In the late 1700s, wealthy Maine landowner Barnabas Collins (Depp) spurns the affections of his servant Angelique (Eva Green), who promptly reveals herself to be a witch, kills his beloved and turns him into a vampire. Barnabas is buried alive, only to be dug up 200 years later in 1972. The Collins family still lives in the mansion but is a shadow of its former self. With only matriarch Elizabeth (Michelle Pfeiffer) privy to his secret, Barnabas sets about restoring his family to their previous position, but must contend with their main rival: Angelique.
Let’s start with the bad. Audiences who have grown tired of Burton will not find much to enjoy here. Much of the film finds the director pretty much on cruise control, unwilling to take the film to any really dark or strange places. The 70s setting does much of the work for him (Hippies! Lava lamps! Alice Cooper!), the script by Seth Grahame-Smith is sloppy and haphazard, with plotlines dropped at random and characters disappearing from the film for long stretches. The first half often seems to exist only to give Depp a steady stream of fish out of water jokes, some of which are better than others. There’s an abundance of opportunities here with such an array of odd characters and excellent character actors that it’s frustrating to see them wasted.
That being said, we can also report that the film is a great deal of fun. The sets are beautiful, the costumes are magnificent, there are some fantastic performances, and things improve greatly in the second half when things actually get going.
Depp goes for a lower-key performance than expected which is mostly effective, and he works wonderfully with Green and Pfeiffer, who does excellent work as the calm, aloof but resourceful head of the family. However, Chloë Grace Moretz is surprisingly on-and-off as her perpetually unimpressed daughter Carolyn, Jonny Lee Miller doesn’t have much to do apart from wear a succession of turtlenecks as Elizabeth’s ne’er-do-well brother Roger, and Jackie Earle Haley’s drunken handyman Willie Loomis deserves much more screen-time. Helena Bonham Carter has some fun with her aging psychiatrist but she suffers from a similar lack of character development.

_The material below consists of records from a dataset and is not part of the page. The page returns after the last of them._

{"formula": "Nb₃InGaFe₁₄Co", "sg": "No. 123", "xc": "ML-r2SCAN", "elastic constant (C33) [GPa]": 214}
{"formula": "Rh₅Sn₃", "sg": "No. 55", "xc": "ML-r2SCAN", "elastic constant (C33) [GPa]": 277}
{"formula": "RhAl₄Ge", "sg": "No. 141", "xc": "ML-r2SCAN", "elastic constant (C33) [GPa]": 177}
{"formula": "Ho₅Tl₂Bi₂", "sg": "No. 64", "xc": "ML-r2SCAN", "elastic constant (C33) [GPa]": 97}
{"formula": "ScRhAl", "sg": "No. 62", "xc": "ML-r2SCAN", "elastic constant (C33) [GPa]": 180}
{"formula": "SrRu₂Ge₂B", "sg": "No. 123", "xc": "ML-r2SCAN", "elastic constant (C33) [GPa]": 173}
{"formula": "Ag2V3PdGa4", "sg": "P-4m2", "xc": "ML-r2SCAN", "elastic constant (C33) [GPa]": 159}
{"formula": "SrCd₂Si₂", "sg": "No. 139", "xc": "ML-r2SCAN", "elastic constant (C33) [GPa]": 121}
{"formula": "ordered CaNi₂Sb₁.₅P₀.₅", "sg": "No. 115", "xc": "ML-r2SCAN", "elastic constant (C33) [GPa]": 145}
{"formula": "SrH2Cl3F", "sg": "P21", "xc": "ML-r2SCAN", "elastic constant (C33) [GPa]": 36}
{"formula": "Nb₄Hg₆Te₉", "sg": "No. 164", "xc": "ML-r2SCAN+rVV10", "elastic constant (C33) [GPa]": 46}
{"formula": "ordered TaGe₀.₅Si₁.₅", "sg": "No. 129", "xc": "ML-r2SCAN", "elastic constant (C33) [GPa]": 377}
{"formula": "DyFI₂", "sg": "No. 194", "xc": "ML-r2SCAN+rVV10", "elastic constant (C33) [GPa]": 31}
{"formula": "Sc₄SiSbAu₇", "sg": "No. 187", "xc": "ML-r2SCAN", "elastic constant (C33) [GPa]": 145}
{"formula": "Ca₂PtSi", "sg": "No. 119", "xc": "ML-r2SCAN", "elastic constant (C33) [GPa]": 85}
{"formula": "Cd3La3Mg2", "sg": "Immm", "xc": "ML-r2SCAN", "elastic constant (C33) [GPa]": 66}
{"formula": "Ta₂ReTcH₈O₈", "sg": "No. 88", "xc": "ML-r2SCAN+rVV10", "elastic constant (C33) [GPa]": 149}
{"formula": "Ca₂NiPtZn", "sg": "No. 44", "xc": "ML-r2SCAN", "elastic constant (C33) [GPa]": 121}
{"formula": "YNiCuSi₂", "sg": "No. 119", "xc": "ML-r2SCAN", "elastic constant (C33) [GPa]": 237}
{"formula": "MgZn₄Hg₂SeS₆", "sg": "No. 134", "xc": "ML-r2SCAN+rVV10", "elastic constant (C33) [GPa]": 91}
{"formula": "Sr₄MnAs₄", "sg": "No. 137", "xc": "ML-r2SCAN+rVV10", "elastic constant (C33) [GPa]": 79}
{"formula": "NbFe₄S₈", "sg": "No. 166", "xc": "ML-r2SCAN", "elastic constant (C33) [GPa]": 99}
{"formula": "Ba6Mg3ZnCu14", "sg": "Immm", "xc": "ML-r2SCAN", "elastic constant (C33) [GPa]": 58}
{"formula": "orthorhombic gadolinium pyrosilicate", "sg": "No. 62", "xc": "ML-r2SCAN", "elastic constant (C33) [GPa]": 209}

The real triumph of Dark Shadows is the casting of Eva Green as the crazed, preening, vengeful, lustful witch. It’s a performance so wickedly enjoyable that when she’s on screen the many faults of the script and the film seem negligible. She completely nails the tone of arch, vampy comedy that the film goes for but only occasionally hits.
The problems with Dark Shadows are many and they are impossible to ignore but it’s never boring. The cast are on good form and clearly enjoying their work, and for the many plotlines that fizzle and are ignored there are some wonderful details that pop up. After a disappointing first half the second builds to a highly enjoyable, over-the-top crescendo.
In desperate need of a better script and more focus, Dark Shadows is not as good as we hoped, but much more fun than we feared.